AProNet: Detecting Objects with Precise Orientation from Aerial Images
This is the repository of paper "AProNet: Detecting Objects with Precise Orientation from Aerial Images"
Installation
Requirements
Python: 3.6
PyTorch: 1.2.0
CUDA: 9.2
CUDNN: 7.6.2
Installation
a. Create a conda virtual environment and activate it.
conda create --name AProNet python=3.6 -y
conda activate AProNet
b. Install PyTorch.
conda install pytorch==1.2.0 torchvision==0.4.0 cudatoolkit=9.2 -c pytorch
c. Clone the geovision-AProNet repository
git clone https://github.com/ZhWL123456/geovision-AProNet.git
workdir=./geovision-AProNet
d. Compile the poly_nms
:
cd ${workdir}/maskrcnn_benchmark/utils/poly_nms
python setup.py build_ext --inplace
d. Compile the DOTA-devikit
dependency:
sudo apt-get install swig
cd ${workdir}/maskrcnn_benchmark/DOTA_devkit/polyiou
swig -c++ -python csrc/polyiou.i
python setup.py build_ext --inplace
Setting the datasets
a.

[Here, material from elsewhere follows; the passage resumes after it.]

Computed values

| Crystal | Symmetry | Theory | Remark | Energy of mixing from Ti2PdSi2 and Ti2PdGe2 in the P4/mbm structure [meV/atom] |
|---|---|---|---|---|
| Ti2PdSiGe | Pmc21 | optB88-vdW | doubtful: it includes the strain energy of another functional's geometry | 3.349 |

Prepare your dataset as the status format.
This project use the json annotation file with COCO format.
Make your directory layout like this:
${data-dir}
└── trainset
├── images
│ ├── 1.png
│ └── 2.png
└── labelTxt
├── 1.txt
└── 2.txt
A example of the *.txt files ('1' means the object is difficult):
x1 y1 x2 y2 x3 y3 x4 y4 plane 0
x1 y1 x2 y2 x3 y3 x4 y4 harbor 1
Run the following Python snippet, and it will generate the json annotation file:
from txt2json import collect_unaug_dataset, convert
img_dic = collect_unaug_dataset( os.path.join( "trainset", "labelTxt" ) )
convert( img_dic, "trainset", os.path.join( "trainset", "train.json" ) )
b. Edit the file maskrcnn_benchmark/config/paths_catalog.py
(from line7 to 17) to set the dir of datasets.
DATA_DIR = "datasets" #need to change
DATASETS = {
"dota_trainval_cut": {
"img_dir": "${dataset}/trainval_cut/images", #need to change
"ann_file": "${dataset}/trainval_cut/trainval_cut.json" #need to change
},
"dota_test_cut": {
"img_dir": "${dataset}/test_cut/images", #need to change
"ann_file": "${dataset}/test_cut/test_cut.json" #need to change
},
}
c. If your dataset is DOTA(options):
For DOTA, you need to run the scripts XX
to split the original images into chip images (e.g., 1024*1024), and convert annotations to mmdet's format.